One of the most basic principles of photography is to get the photo in sharp focus. It makes sense, then, that there is nothing harder and more frustrating than trying to shoot a moving target!
This problem is never more obvious than in sports photography. Athletes dart around the playing field with lightning quick moves – a juke left, a shift to the right, and all you as the photographer have to show for it is a blurry photo. But then you see the sports magazines with awe-inspiring photographs. How do they do that?
Let’s begin with the basics: know your camera. Know where all the dials and buttons are without fumbling for them. Know your camera functions so well you can change settings in a dark room. If you are on the sidelines trying to figure out how to change the f/stop, the big moment of the game will come and go and you'll have nothing to show for it but frustration.
In addition to understanding your camera, it’s also helpful to know the sport you are shooting. Try to anticipate the action. If it is baseball and the runner is on first base, is this a good time in the game for a sacrifice bunt or a stolen base? If you think a steal is on, pre-focus on second base. Keep your ISO high and your aperture wide open (like at f/2.8) to separate your subject from the background. This will help to keep your shutter speed high (around 1/250 or faster) to freeze the action. The more you can develop your instincts for the game, the better your chances that you will be in the right place at the right time.

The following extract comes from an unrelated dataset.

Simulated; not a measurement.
{"formula": "Tl2PaBr4F2", "space_group": "C2/m", "property": "band gap", "method": {"name": "HSE06, without phonons or spin–orbit coupling", "program": "dft", "known_error": "We have no test on such magnets, and in our tests on four magnetic dioxides of actinides HSE06 missed the measured gap by 0.3 eV on average."}, "notes": ["The least direct gap is taken within one spin.", "Spin–orbit coupling, which is left out, may narrow this gap.", "In our tests on 202 insulators with thallium, it took 0.15 eV off the gap in the median, and up to 1.0.", "HSE06 with spin–orbit coupling isn't set up here for magnets.", "Coordinates of k are in the reciprocal axes of the conventional cell.", "The remaining notes are on the crystal's structure and ground state.", "Few compounds of Pa have been made, so a missing competing phase is likelier than usual.", "A partly filled 5f shell has several states in r²SCAN, and a calculation can end in one that is up to 0.1 eV per atom above the lowest, with another gap and another ranking of the magnetic orders.", "r²SCAN puts the filled 5f levels of protactinium too high and the empty ones too low, so the real gap may be much wider than r²SCAN's, as it was by 1.5 to 2 eV in our tests of three dioxides.", "r²SCAN+rVV10 can choose the wrong magnetic order, or give one to a crystal that really has none."], "caution": "The crystal's structure or ground state is in some doubt; see the notes after the results.", "values": {"band_gap_eV": 2.87, "gap_type": "indirect, but nearly direct", "valence_top_at": "Γ", "conduction_bottom_at": "zone-boundary point k = (1, 0, 0)", "least_direct_gap_eV": 2.88, "least_direct_gap_at": "zone-boundary point k = (1, 0, 0)", "band_gap_with_spin_orbit_eV": null, "sizes_of_the_largest_moments_within_atomic_spheres_μB": {"Pa": 0.76}}, "structure": {"cell": {"a": 11.616, "b": 7.871, "c": 5.69, "beta": 99.14}, "sites": [["Tl", "4i", 0.3321, 0, 0.6923], ["Pa", "2a", 0, 0, 0], ["Br", "8j", 0.1135, 0.262, 0.7772], ["F", "4i", 0.1396, 0, 0.2827]], "relaxed_in": "r²SCAN+rVV10", "starting_structure": "a calculated one from the Alexandria database"}, "ground_state": {"method": "r²SCAN+rVV10", "program": "dft", "energy_above_hull_meV_per_atom": 60, "band_gap_eV": 1.13, "band_gap_with_spin_orbit_eV": 0.84, "magnetic_order": "ferromagnetic", "kind_of_order_is_decided_in_this_method": false}, "notes_on_the_results": {"notes": ["Both edges belong to the majority spin.", "The remaining notes are on the crystal's structure and ground state.", "The ground state's moments on protactinium are the spins alone, without the orbital moments that spin–orbit coupling brings. The real moments on protactinium, and their order, may be quite different, or they may vanish.", "The magnetic order is undecided, since the lowest states are too close to rank with confidence.", "The gap depends on the order: in r²SCAN+rVV10 and on the same k-points, another state, with opposed spins and no net moment, has a gap that is 0.06 eV wider."]}, "run_times": {"this_property": ["HSE06 single point with band energies, 2 runs (9 atoms, 36 k-points, bands at 10 k-points, spin-polarised): 2.8 to 3.0 min each on 16 vCPUs (AMD EPYC).", "PBEsol+U single point, 2 runs (9 atoms, 12 k-points, spin-polarised): 3 to 31 s each on 4 vCPUs (AMD EPYC).", "PBEsol+U search for the lowest filling of the orbitals (9 atoms, 12 k-points, spin-polarised, light settings): 30 s on 4 vCPUs (AMD EPYC).", "Together these used 96 vCPU-minutes."]}}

Check your camera manual ahead of time and have it set to continuous or burst mode. Press down the shutter and fire off shots in rapid succession without ever taking your figure off the shutter. The camera sounds like a machine gun. This is where frames per second numbers become relevant. The higher the frames per second rate, the better chance you have of capturing a tack sharp sports photo somewhere in the sequence. Burst mode can be a drain on your battery, so make sure you have extras handy and fully charged.
Most DSLR’s have four focusing modes – manual, auto, single or continuous. Select C on a Nikon for AF-Continuous – that’s where the camera constantly tracks focus as the subject moves. (On a Canon it’s called AI Servo or AF.) As soon as you press down on the shutter, the camera begins to focus. As it detects the subject’s movements, it keeps refocusing. You still might get some photos out of focus, but one of them should be tack sharp. And switch from multi-point to single point focusing. This tells your camera to focus on what is in the center rather than trying to keep everything in the frame sharp. You tell the camera what to focus on (such as an athlete’s eyes) rather than having the camera make that decision.